We have since ruled that an accurate instruction upon the basic elements of the offense charged is essential, and the failure to so instruct constitutes reversible error. Dougherty v. State, 86 Nev. 507, 471 P.2d 212 (1970); Harvey v. State, 78 Nev. 417, 375 P.2d 225 (1962). In the light of our more recent pronouncements, the ruling in Switzer is no longer viable. It is the duty of the trial court to see that the jury is adequately informed on all elements of the offenses concerning which instructions are given. People v. Ford, 60 Cal. 2d 772, 36 Cal. Rptr. 620, 388 P.2d 892 (1964); People v. Sanchez, 35 Cal. 2d 522, 219 P.2d 9 (1950).
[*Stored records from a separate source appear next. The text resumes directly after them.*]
A Ga atom (bonded to 4 O; 3.96 Å from the defect) at interstitial H (charge +1; as a hydroxyl; nearest metals In at 2.7 Å, In at 2.7 Å, Ga at 2.9 Å, In at 3.6 Å and Ga at 4.0 Å) in amorphous InGaZnO4 of low density (5.53 g/cm³) was studied in LAK on r²SCAN geometries (remark: such values missed their lab check; a learned potential made the glass; the sign means little, as η is near 1), where its ⁷¹Ga C_Q equals 18.1 MHz. A Ga atom (bonded to 5 O; 3.34 Å from the defect) at an O vacancy holding one H (charge +1; as H on metal; the missing O was bonded to 3 Ga; nearest metals Ga at 1.7 Å, Ga at 1.9 Å, Ga at 2.1 Å, Ga at 3.3 Å and Ga at 3.4 Å) in a-Ga2O3 was studied in LAK on r²SCAN geometries (remark: such values missed their lab check; a learned potential made the glass), where its ⁷¹Ga C_Q equals 13.4 MHz.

Computed values

Compound & Symmetry & Theory & Magnetization M [μB per atom] & lab value \\
\hline
monoclinic AuYBaTeSe$_2$ & C2/m & r²SCAN+rVV10 & 0.00 & - \\
rhombohedral Fe$_4$ZnMgO$_8$ & R3m & r²SCAN+U & 0.71 & Mg0.5Zn0.5Fe2O4 (alloy, Fd-3m): saturation moment per atom 0.7 μB \\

DFT results

D019 Fe3Sn in P63/mmc by r2SCAN+rVV10 → largest atomic moment 2.76 μB, magnetisation 1.65 T, size of the spin polarisation at Fermi level 33 %, lead of parallel spins over the best other order 49 meV per magnetic atom [experimental value: ordered moment 2.27 μB (D0_19, for Fe, 77 K), saturation magnetisation 1.48 T (300 K)]
MgSiAsP in I2_12_12_1, no. 24 by Boltzmann equation in r2SCAN → share of the lattice thermal conductivity that is tunnelling between modes at 300 K by the Boltzmann equation in r2SCAN 0.62 %, ratio of the best direction's lattice thermal conductivity to the worst's at 300 K by the Boltzmann equation in r2SCAN 1.16, lattice thermal conductivity in its worst direction at 300 K by the Boltzmann equation in r2SCAN 16.45 W/(m K), mean width of the phonons, as a share of their frequency, at 300 K by the Boltzmann equation in r2SCAN 0.59 %, mean lattice thermal conductivity in r2SCAN at 300 K 17.66 W/(m K)
Li3Pd4Te in Im-3m, no. 229 by r2SCAN+rVV10 → calculated band gap 0.00 eV
kesterite copper zinc germanium sulfide, temperature: 300 by Boltzmann equation in r2SCAN → mean lattice thermal conductivity at 300 K by the Boltzmann equation in r2SCAN 8.24 W/(m K), lattice thermal conductivity in its worst direction at 300 K by the Boltzmann equation in r2SCAN 8.24 W/(m K), ratio of the best direction's lattice thermal conductivity to the worst's at 300 K by the Boltzmann equation in r2SCAN 1.00, mean width of the phonons, as a share of their frequency, at 300 K by the Boltzmann equation in r2SCAN 2.86 %, share of the lattice thermal conductivity that is tunnelling between modes at 300 K by the Boltzmann equation in r2SCAN 1.71 %
RbCr3S5 in C2/m, no. 12 by r2SCAN with the gap of HSE06, with independent particles → film's extinction coefficient k at 365 nm 1.15, film's refractive index n at 365 nm 3.25
Fe8Ga in R-3 by r2SCAN, for the best-conducting or the mean polarisation (remark: above a zero of ε1 at 2.82 eV that is too damped to count) → energy of the lowest plasmon for the best-conducting or the mean polarisation 16.26 eV
ZrAs2 (zirconium diarsenide) in Pnma, no. 62 by DFT-r2SCAN → formation energy -0.96 eV/atom
CaYIn in P63/mmc by DFT-r2SCAN → density 4.63 g/cm³, energy above competing phases -9 meV/atom, cohesive energy 3.38 eV/atom, states at Fermi level 0.15 per eV per atom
[optB88-vdW//rev-vdW-DF2] CH₂C(C)CHC* → CH₂CCHC* + C* on O-precovered Ru(0001) (9.8 O/nm²), A = 1.02 nm² (remark: the same calculation in rev-vdW-DF2 missed its lab check on clean surfaces' barriers; the barrier may be too high, as the path starts above the reactants' lowest state): energy of the transition state less that on the clean surface, both relative to the gas = 2.48 eV
[rev-vdW-DF2] reaction MoH2Cp2* → MoHCp2* + H* on Mo(110) precovered with 1.1 (Cp) per nm², A = 1.75 nm² (remark: this method missed its lab check on clean surfaces' barriers; the barrier may be far too high, as the path may not begin at the reactant's lowest pose; only an estimate, as no saddle converged; the clean surface's value is doubtful): energy of the transition state less that on the clean surface, both relative to the gas = 0.27 eV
DFT results

According to HSE06 with spin-orbit coupling where it matters, averaged at 300 K, over all directions, Cu2CdGeTe2S2 in C2, no. 5 has a ⟨mh*⟩ (HSE06) of 0.45 m₀.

{"formula": "Ba4LaSn3O12", "sg": "Im-3m", "xc": "r2SCAN", "calculated E_gap with SO coupling [eV]": 0.00}
{"formula": "Sr2Ca2Au3", "sg": "R-3m", "xc": "r2SCAN", "calculated E_gap with SO coupling [eV]": 0.00}
{"formula": "Mn2Au4Zn3", "sg": "C2/m", "xc": "r2SCAN", "calculated E_gap with SO coupling [eV]": 0.00}
{"formula": "Au3Bi", "sg": "Pmmn", "xc": "HSE06", "calculated E_gap with SO coupling [eV]": 0.00}
{"formula": "BiInTaO6", "sg": "P42nm", "xc": "HSE06", "calculated E_gap with SO coupling [eV]": 0.00}
{"formula": "312 MAX phase Zr3SnC2", "xc": "r2SCAN", "calculated E_gap with SO coupling [eV]": 0.00}
{"formula": "HgAs2", "sg": "C2/m", "xc": "r²SCAN+rVV10", "calculated E_gap with SO coupling [eV]": 0.00}
{"formula": "Ta5Co", "sg": "C2/m", "xc": "r2SCAN", "calculated E_gap with SO coupling [eV]": 0.00}
{"formula": "Hf6Pt7Al16", "sg": "Fm-3m", "xc": "r2SCAN", "calculated E_gap with SO coupling [eV]": 0.00}
{"formula": "ScTa2NbC4", "sg": "P2/m", "xc": "r2SCAN", "calculated E_gap with SO coupling [eV]": 0.00}
{"formula": "V6PtGa5", "sg": "Immm", "xc": "r2SCAN", "calculated E_gap with SO coupling [eV]": 0.00}
{"formula": "Sr3PtIn3Ge2", "sg": "P-62m", "xc": "r2SCAN", "calculated E_gap with SO coupling [eV]": 0.00}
First-principles data

## Ga4Al2P3As3 (P-4m2), uniaxial strain ∥ [100]: +1.5%
GGA-PBEsol results
remark: doubtful
static dielectric constant: 13.1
{"formula": "ThSc2Mg", "sg": "Fm-3m", "xc": "r2SCAN", "remark": "the magnetic order is undecided", "magnetic moment [μB per atom]": 0.41}
{"formula": "orthorhombic Hf2AgN", "sg": "Cmcm, No. 63", "xc": "HSE06", "magnetic moment [μB per atom]": 0.00}
{"formula": "tetragonal ZrCuAl2", "sg": "P4/mmm, No. 123", "xc": "r2SCAN", "magnetic moment [μB per atom]": 0.00}
{"formula": "hexagonal Pd5AgSn3", "sg": "P6_3/mcm, No. 193", "xc": "r2SCAN", "magnetic moment [μB per atom]": 0.00}
{"formula": "monoclinic Sr3Ga2P4", "sg": "C2/c, No. 15", "xc": "r²SCAN+rVV10", "magnetic moment [μB per atom]": 0.00}
{"formula": "orthorhombic Ca2PdO3", "sg": "Immm, No. 71", "xc": "r2SCAN", "magnetic moment [μB per atom]": 0.00}
{"formula": "monoclinic ZnAu2SiO4", "sg": "Pc, No. 7", "xc": "r2SCAN", "magnetic moment [μB per atom]": 0.00}
{"formula": "Sr3CaS4", "sg": "Cmmm", "xc": "r2SCAN", "magnetic moment [μB per atom]": 0.00}
{"formula": "rhombohedral Dy3Hg4Cd", "sg": "R-3m, No. 166", "xc": "r²SCAN+rVV10", "remark": "4f moments left out", "magnetic moment [μB per atom]": 0.00}
{"formula": "rhombohedral Sb3AsTe3", "sg": "R-3m, No. 166", "xc": "r2SCAN", "magnetic moment [μB per atom]": 0.00}
{"formula": "Sr2AsBr", "sg": "R-3m", "xc": "r2SCAN", "magnetic moment [μB per atom]": 0.00}
{"formula": "MnNi2", "sg": "Cmmm", "xc": "r2SCAN", "remark": "the magnetic order is undecided", "magnetic moment [μB per atom]": 1.62}
{"formula": "hexagonal BaGa(BO3)F2", "sg": "P6_3/m, No. 176", "xc": "r²SCAN+rVV10", "magnetic moment [μB per atom]": 0.00}
{"formula": "orthorhombic Sr4PdZn3", "sg": "Pmm2, No. 25", "xc": "r2SCAN", "magnetic moment [μB per atom]": 0.00}
{"formula": "orthorhombic (NO2)SbF6 (nitryl hexafluoroantimonate)", "sg": "Cmmm, No. 65", "xc": "optB86b-vdW", "magnetic moment [μB per atom]": 0.00}
{"formula": "BaPdSb2", "sg": "P4/nmm", "xc": "r²SCAN+rVV10", "magnetic moment [μB per atom]": 0.00}
{"formula": "monoclinic As2Te3 (arsenic(III) telluride)", "sg": "P2_1/c, No. 14", "xc": "r²SCAN+rVV10", "magnetic moment [μB per atom]": 0.00}
{"formula": "orthorhombic FeGa2O4", "sg": "Imma, No. 74", "xc": "r²SCAN+U+rVV10", "magnetic moment [μB per atom]": 0.00}
{"formula": "monoclinic KAgP2O6", "sg": "P2_1/c, No. 14", "xc": "HSE06", "magnetic moment [μB per atom]": 0.00}
{"formula": "orthorhombic Sc6Cd5Al", "sg": "Cmmm, No. 65", "xc": "r2SCAN", "magnetic moment [μB per atom]": 0.00}
{"formula": "orthorhombic LaTaO4 (lanthanum orthotantalate)", "sg": "Pbca, No. 61", "xc": "HSEsol", "magnetic moment [μB per atom]": 0.00}
{"formula": "orthorhombic TlP5 (thallium pentaphosphide)", "sg": "Pmc2_1, No. 26", "xc": "r2SCAN", "magnetic moment [μB per atom]": 0.00}
{"formula": "orthorhombic Ga15AlMo8O48", "sg": "Fmm2, No. 42", "xc": "r²SCANh", "magnetic moment [μB per atom]": 0.00}
{"formula": "orthorhombic Ho4SiTe3", "sg": "Cmmm, No. 65", "xc": "r²SCAN+rVV10", "remark": "4f moments left out", "magnetic moment [μB per atom]": 0.00}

Computed values

HSE03 gives the Cd₂HgS₂Te(112̄0) surface (#156) (6.4 Å slab) an electron affinity χ of 3.9 eV.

Simulation summary

La2IrPt3Ga4 (P-4m2, no. 115), neutral V_La center, 30-atom host supercell, chemical potentials taken from the elemental phases by GGA-PBEsol → E_form 4.37 eV
Cd5ZnSe6 (P1, no. 1), neutral V_Se center (site 5 of 6), 24-atom host supercell, chemical potentials taken from the elemental phases by HSE → E_form 2.96 eV
monazite-type lead selenate, neutral V_Pb center, 24-atom host supercell, chemical potentials taken from the elemental phases by GGA-PBEsol → E_form 6.23 eV
Ga4AlBP6 (P3m1), neutral Al-on-B antisite, 48-atom cell, from the pure elements by GGA-PBEsol → E_form -1.99 eV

Calculated properties

Within LAK, SrTiF6 (strontium fluorotitanate) [Fm-3m] (at the lattice parameters of SrSnF6) is found to have a computed E_g^dir of 5.471 eV.

Within r2SCAN meta-GGA, rocksalt sodium fluoride [Fm-3m] (-1.5% (111) biaxial strain) is found to have a computed E_g^dir of 7.456 eV. Experiment gives unstrained NaF (Fm-3m) a band gap of 11.0 eV.

ordered CsMg0.5Cd0.5Br3 [Fm-3m] was studied in DFT (PBEsol), where its computed E_g^dir equals 1.556 eV.

Ta2O5 (tantalum(V) oxide) [Fdd2] (at the lattice parameters of V2O5) was studied in r2SCAN meta-GGA, where its computed E_g^dir equals 2.927 eV. When unstrained Ta2O5 (Amm2) is measured, the band gap is 4.0 eV (powder, diffuse reflectance).

ordered Sn0.125Si0.875 [Pm] (at the lattice parameters of GeSi7) was studied in HSE06 hybrid DFT, where its computed E_g^dir equals 0.399 eV.

YAl3O6 [R3] ([0001] axis strained by +2.25%, remaining dimensions unchanged) was studied in SCAN+rVV10, where its computed E_g^dir equals 5.934 eV.

MgCN2 [R-3m] (+0.75% biaxial strain in the (0001) plane) was studied in HSE12, where its computed E_g^dir equals 6.206 eV.

ScGaAlN3 [I4mm] (4 GPa) was studied in WC, where its computed E_g^dir equals 0.707 eV.

Bi3AsSe6 [R3m] was studied in HSEsol, where its computed E_g^dir equals 0.492 eV.

Al3PAs2 [I-4m2] was studied in DFT-LDA, where its computed E_g^dir equals 1.698 eV.

Al3NO3 [R-3m] was studied in HSE06 hybrid DFT, where its computed E_g^dir equals 5.856 eV.

Within HSE06 hybrid DFT, MgCdSnS3 [P3m1] (at the lattice parameters of MgPbSnS3) is found to have a computed E_g^dir of 1.785 eV.

orthorhombic sodium fluoborate (1.5 GPa) was studied in HSE06 hybrid DFT, where its computed E_g^dir equals 10.78 eV.

Within r2SCAN meta-GGA, ZnInAlO4 [Imma] is found to have a computed E_g^dir of 2.798 eV.

Within HSE06 hybrid DFT, MgPbSn2Te4 [P2/m] ((001) in-plane biaxial strain of +4.5%, no out-of-plane cell relaxation) is found to have a computed E_g^dir of 0.868 eV, a ΔE vs. the undeformed cell of 36.12 meV per atom and a ⟨σ_∥⟩ (tension positive) of 3.736 GPa.

YSc3GaN5 [R3m] was studied in HSE06 hybrid DFT, where its computed E_g^dir equals 2.311 eV.

Sc4GaAlN6 [Amm2] (on the lattice of Sc4InAlN6) was studied in HSE06 hybrid DFT, where its computed E_g^dir equals 1.796 eV.

Within vdW-DF3-opt2, MgZn4SeTe4 [Imm2] is found to have a computed E_g^dir of 1.216 eV.

ordered Al0.5Ga0.5SbO4 [P2] (+0.5% (001) biaxial strain) was studied in DD-r2SCANH, where its computed E_g^dir equals 4.875 eV.

Within RS-DDH, ordered Hf0.75Ti0.25O2 [C2/m] (-2.4% (001) biaxial strain) is found to have a computed E_g^dir of 4.683 eV.

Within M08-HX, Be2Al2Si2P5N [P1] is found to have a computed E_g^dir of 4.246 eV.

Within HSE06 hybrid DFT, NaBaLaCl6 [P3] (at the lattice parameters of NaBaLaBr6) is found to have a computed E_g^dir of 6.033 eV.

Rb2AuCuSe2 [C2/m] was studied in B1WC, where its computed E_g^dir equals 2.522 eV.

Within WC, AlB4N5 [R3m] (5 GPa) is found to have a computed E_g^dir of 3.950 eV.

## Pb4S2SeTe (11-20) surface (R3m, rhombohedral), t_film = 6.6 Å
GGA-PBE results
E_vac − E_CBM: 3.89 eV

## Al2PAs (11-20) surface (R3m, rhombohedral), t_film = 4.0 Å
HSE03 results
E_vac − E_CBM: 3.57 eV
| Compound | Symmetry | Case | Functional | Remark | Result |
|---|---|---|---|---|---|
| ScGaN2 | C2 | - | PBE | - | volume 11 Å³/atom |
| boron antimonide | - | nanosheet | MACE-MPA-0+D3(BJ) (machine-learned potential) | without LO-TO splitting | top optical phonon 687 cm-1 |
| AlB5Sb6 | P-6m2 | - | PBE+D3(BJ) | - | density 5.284 g/cm³; mean distance to the nearest neighbour 2.303 Å; lattice constant a 3.899 Å; lattice constant c 19.37 Å; mean distance from the Sb site to its 3 nearest neighbours 2.307 Å |
| Ag3Sn | Fm-3m | - | LDA | - | density of states within about 0.2 eV of the Fermi level 0.218 states/eV per atom; mean Fermi velocity 11.71 10⁵ m/s |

Computed values

When RuTaNbO₆ (space group C2/m, No. 12) is calculated with HSE03, the theoretical band-gap energy is 0.00 eV.
We ran PET-OMat-S+D3(BJ) (machine-learned potential) on In4GaP5 (space group Cm) and found that its Voigt–Reuss–Hill shear modulus is 33.73 GPa and its E_VRH is 86.69 GPa.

The need for proper instruction on all essential elements is shown by the case at hand. Turner was charged with having committed first degree murder, a willful, deliberate and premeditated killing. The jury was instructed as to the elements of that offense. Additionally, the jury was instructed that Turner could be found guilty of first degree murder if the homicide occurred during the perpetration of a robbery. The verdict returned by the jury was guilty of murder in the first degree. At that moment one could not know whether the jury had found him guilty of a willful, deliberate and premeditated killing, or whether he was found guilty of first degree murder because the homicide happened during the perpetration of a robbery.

Subsequently at the penalty hearing, the jury noted, as an aggravating circumstance, that the homicide occurred while perpetrating a robbery. In the light of this finding, it is at least arguable that the verdict of first degree murder was based upon the felony murder doctrine, rather than upon a belief that the killing was willful, deliberate and premeditated. The importance of having the jury properly instructed on all elements of the crime of robbery becomes apparent. The defendant had testified that he pulled his gun to protect himself rather than permanently to deprive the victim of his property, thus placing the specific intent element of robbery directly in issue. The jury, however, was not required to resolve this issue in conjunction with its consideration of felony murder. Within this context the error may not be labeled harmless.

*1142 Other assigned errors need not be considered. Reversed and remanded for a new trial.

MOWBRAY, C.J., and GUNDERSON, MANOUKIAN and BATJER, JJ., concur.

NOTES

[1] It is permissible to instruct regarding felony murder even though felony murder is not pleaded. Theriault v. State, 92 Nev. 185, 547 P.2d 668 (1976); Rogers v. State, 83 Nev. 376, 432 P.2d 331 (1967). It is not necessary to allege that murder was committed in the perpetration of another crime in order to introduce evidence of such other crime. State v. Mangana, 33 Nev. 511, 112 P. 693 (1910).

[2] NRS 200.380:

1. Robbery is the unlawful taking of personal property from the person of another, or in his presence, against his will, by means of force or violence or fear of injury, immediate or future, to his person or property, or the person or property of a member of his family, or of anyone in his company at the time of the robbery. Such force or fear must be used to obtain or retain possession of the property, or to prevent or overcome resistance to the taking in either of which cases the degree of force is immaterial. If used merely as a means of escape, it does not constitute robbery. Such taking constitutes robbery whenever it appears that, although the taking was fully completed without the knowledge of the person from whom taken, such knowledge was prevented by the use of force or fear.

2. Every person who shall commit robbery shall be punished by imprisonment in the state prison for not less than 1 year nor more than 15 years.

[3] In Boone v. State, 85 Nev. 450, 456 P.2d 418 (1969), we approved an instruction defining robbery as the felonious taking of personal property, since the word "felonious" means that the act was done with the intent to commit the crime. State v. Hughes, 31 Nev. 270, 102 P. 562, 563 (1908). It is preferable to state that the taking must be with the specific intent permanently to deprive the owner of his property.